Michael B. Farrell writes at the Boston Globe, “Leave it to the tech set to tinker with something so perfect as the nap. Not a group to leave well enough alone, they are coming up with new gadgets — from high-tech masks to wearable pillows to portable pods — to improve on the daytime snooze, bring it from the couch at home to a quiet place in the office, and encourage more people to steal a few winks every afternoon.
“These new gadgets are coming out as the nap itself is enjoying a new appreciation by professionals and amateurs alike. Scientists who study sleep habits say napping makes people more alert and productive …
“There is nap fashion, too. A British design firm sells a wearable, portable Ostrich Pillow — a space-age fashion accessory that lets users ‘take a comfortable power nap in the office, traveling, or wherever you want.’
“One of the newest entrants to the nap marketplace is Cambridge’s Napwell, which recently raised $51,000 on the crowdfunding site Kickstarter to begin making high-tech sleeping masks. Inside the mask is a timer that triggers a built-in sunrise light, which gradually brightens to gently rouse someone from sleep so they do not wake up feeling so groggy.
“ ‘If you happen to wake up in dead sleep, you are going to feel really bad,’ said Napwell’s inventor, Justin Lee, a PhD student studying health technology at a joint MIT-Harvard program. ‘Napwell came out of that. It was the simplest thing to build that would solve that problem.’ ”

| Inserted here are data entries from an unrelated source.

Li 0 17.326 13.1
Sn 0 7.015 13.37
Sn 4.679 7.062 13.414
Sn 0 14.211 13.387
Sn 4.679 14.216 13.407
Li 2.194 19.73 14.605
Li 7.163 19.73 14.605
S 0 18.989 14.858

A (010) slab with S added as an adsorbate (36 Ag, 28 Li, 8 Pt, 1 S and 24 Sn atoms), relaxed in RPBE with the first 48 atoms held:
97
Lattice="9.3576 0 0 0 20.4145 0 0 0 21.431" pbc="T T F"
Sn 2.339 3.518 5.798
Sn 7.018 3.518 5.798
Sn 2.339 10.591 5.81
Sn 7.018 10.591 5.81
Ag 0 15.685 5.917
Ag 4.679 15.685 5.917
Sn 2.339 17.325 5.892
Sn 7.018 17.325 5.892
Li 2.339 20.405 5.902
Li 7.018 20.405 5.902
Li 2.339 7.025 6.031
Li 7.018 7.025 6.031
Li 2.339 14.02 6.049
Li 7.018 14.02 6.049
Ag 0 1.855 6.092
Ag 4.679 1.855 6.092
Ag 0 5.18 6.092
Ag 4.679 5.18 6.092
Ag 0 8.915 6.092
Ag 4.679 8.915 6.092
Ag 0 12.271 6.074
Ag 4.679 12.271 6.074
Pt 0 18.708 6.213
Pt 4.679 18.708 6.213
Ag 2.339 1.716 8.294
Ag 7.018 1.716 8.294
Li 0 3.51 8.294
Li 4.679 3.51 8.294
Ag 2.339 5.259 8.294
Ag 7.018 5.259 8.294
Sn 0 7.037 8.294
Sn 4.679 7.037 8.294
Ag 2.339 8.787 8.294
Ag 7.018 8.787 8.294
Li 0 10.55 8.294
Li 4.679 10.55 8.294
Ag 2.339 12.338 8.294
Ag 7.018 12.338 8.294
Sn 0 14.118 8.294
Sn 4.679 14.118 8.294
Pt 2.339 15.757 8.294
Pt 7.018 15.757 8.294
Li 0 17.273 8.294
Li 4.679 17.273 8.294
Li 2.339 18.796 8.294
Li 7.018 18.796 8.294
Sn 0 20.381 8.294
Sn 4.679 20.381 8.294
Li 2.339 14.065 10.446
Li 2.339 7.016 10.487
Li 7.018 7.084 10.525
Li 7.018 13.997 10.488
Li 2.339 0.022 10.593
Li 7.018 0.019 10.558
Sn 2.339 3.527 10.639
Sn 7.018 10.558 10.618
Sn 2.339 17.34 10.567
Sn 7.018 17.336 10.581
Ag 4.688 1.713 10.659
Ag 9.349 1.713 10.659
Sn 7.018 3.544 10.672
Ag 4.684 5.422 10.722
Ag 9.353 5.422 10.722
Sn 2.339 10.605 10.693
Ag 4.686 15.55 10.711
Ag 9.35 15.55 10.711
Pt 4.685 18.964 10.731
Pt 9.351 18.964 10.731
Ag 4.697 8.697 10.89
Ag 9.34 8.697 10.89
Ag 4.706 12.359 10.933
Ag 9.33 12.359 10.933
Pt 7.018 15.533 12.586
Pt 2.339 15.619 12.617
Ag 2.339 1.64 12.829
Ag 7.018 1.58 12.814
Ag 2.339 5.356 12.809
Ag 7.018 5.485 12.782
Ag 2.339 8.571 12.753
Ag 2.339 12.636 12.779
Li 4.707 17.211 12.832
Li 9.329 17.211 12.832
Li 4.694 3.527 12.887
Li 9.343 3.527 12.887
Ag 7.018 8.495 12.985
Li 2.339 18.807 13.003
Li 7.018 18.889 12.958
Sn 0.02 0.053 13.067
Sn 4.658 0.053 13.067
Ag 7.018 12.658 13.058
Sn 0.043 6.927 13.332
Sn 4.635 6.927 13.332
Li 4.928 10.525 13.327
Li 9.109 10.525 13.327
Sn 0.016 14.355 13.41
Sn 4.662 14.355 13.41
S 7.018 10.571 14.42

A (010) slab (36 Ag, 28 Li, 8 Pt and 24 Sn atoms), relaxed in RPBE with the first 48 atoms held:
96
Lattice="9.3576 0 0 0 20.4145 0 0 0 21.431" pbc="T T F"
Sn 2.339 3.518 5.798
Sn 7.018 3.518 5.798
Sn 2.339 10.591 5.81
Sn 7.018 10.591 5.81
Ag 0 15.685 5.917
Ag 4.679 15.685 5.917
Sn 2.339 17.325 5.892
Sn 7.018 17.325 5.892
Li 2.339 20.405 5.902
Li 7.018 20.405 5.902
Li 2.339 7.025 6.031
Li 7.018 7.025 6.031
Li 2.339 14.02 6.049
Li 7.018 14.02 6.049
Ag 0 1.855 6.092
Ag 4.679 1.855 6.092
Ag 0 5.18 6.092
Ag 4.679 5.18 6.092
Ag 0 8.915 6.092
Ag 4.679 8.915 6.092
Ag 0 12.271 6.074
Ag 4.679 12.271 6.074
Pt 0 18.708 6.213
Pt 4.679 18.708 6.213
Ag 2.339 1.716 8.294
Ag 7.018 1.716 8.294
Li 0 3.51 8.294
Li 4.679 3.51 8.294
Ag 2.339 5.259 8.294
Ag 7.018 5.259 8.294
Sn 0 7.037 8.294
Sn 4.679 7.037 8.294
Ag 2.339 8.787 8.294
Ag 7.018 8.787 8.294
Li 0 10.55 8.294
Li 4.679 10.55 8.294
Ag 2.339 12.338 8.294
Ag 7.018 12.338 8.294
Sn 0 14.118 8.294
Sn 4.679 14.118 8.294
Pt 2.339 15.757 8.294
Pt 7.018 15.757 8.294
Li 0 17.273 8.294
Li 4.679 17.273 8.294
Li 2.339 18.796 8.294
Li 7.018 18.796 8.294
Sn 0 20.381 8.294
Sn 4.679 20.381 8.294
Li 2.339 14.057 10.444
Li 7.018 14.057 10.444
Li 2.339 7.03 10.481
Li 7.019 7.03 10.481
Li 2.339 0.015 10.565
Li 7.018 0.015 10.565
Sn 2.339 17.312 10.582
Sn 7.018 17.312 10.582
Ag 0 1.715 10.662
Ag 4.679 1.716 10.659
Sn 2.339 3.554 10.665
Sn 7.018 3.554 10.665
Sn 2.34 10.579 10.681
Sn 7.018 10.579 10.681
Ag 0 15.526 10.744
Ag 4.679 15.526 10.744
Pt 0 18.931 10.749
Pt 4.679 18.931 10.747
Ag 0 5.468 10.789
Ag 4.679 5.47 10.789
Ag 0 8.623 10.804
Ag 4.679 8.621 10.805
Ag 0 12.419 10.814
Ag 4.679 12.421 10.816
Pt 2.339 15.534 12.617
Pt 7.018 15.534 12.617
Ag 2.339 1.609 12.811
Ag 7.018 1.609 12.811
Ag 2.339 5.478 12.812
Ag 7.019 5.478 12.812
Ag 2.34 8.601 12.782
Ag 7.018 8.601 12.782
Ag 2.339 12.566 12.785
Ag 7.018 12.566 12.785
Li 0 3.53 12.884
Li 4.679 3.531 12.882
Li 0 10.522 12.916
Li 4.679 10.522 12.916
Li 0 17.155 12.871
Li 4.679 17.156 12.87
Li 2.338 18.86 12.943
Li 7.019 18.86 12.943
Sn 0 0.047 13.066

As a person who can sleep for 20 minutes and feel really refreshed, I really regret the loss our the office nap room to an expanded conference center. I would consider the Ostrich solution below but that my office has a a glass wall. Besides, it looks like it would hurt my neck.
Photo: Studio Banana Things

I’m a big believer in naps, even if the people around me seem to think naps are slothful!
We nappers must stick together, form a support group, proselytize! Allons enfants, to arms!
I’ve been doing a lot of reading about Cole Porter while putting together an hour of his wonderful songs to perform at retirement communities. Even when he was living the very high life in Paris (where he and his wife Linda gave huge parties to teach all their friends and acquaintances how to dance the Charleston) and Venice (where they rented entire palazzos for the summer and entertained visitors such as Irving Berlin and Fanny Brice) during the 1920s, Cole had tremendous discipline, devoting six hours a day to writing songs. And his daily routine included one (and in later years two) naps!
How delightful and de-lovely to learn this! (If you need a contact at the retirement community Newbury Court, I can put you in touch with someone who I know would love to see your show there.)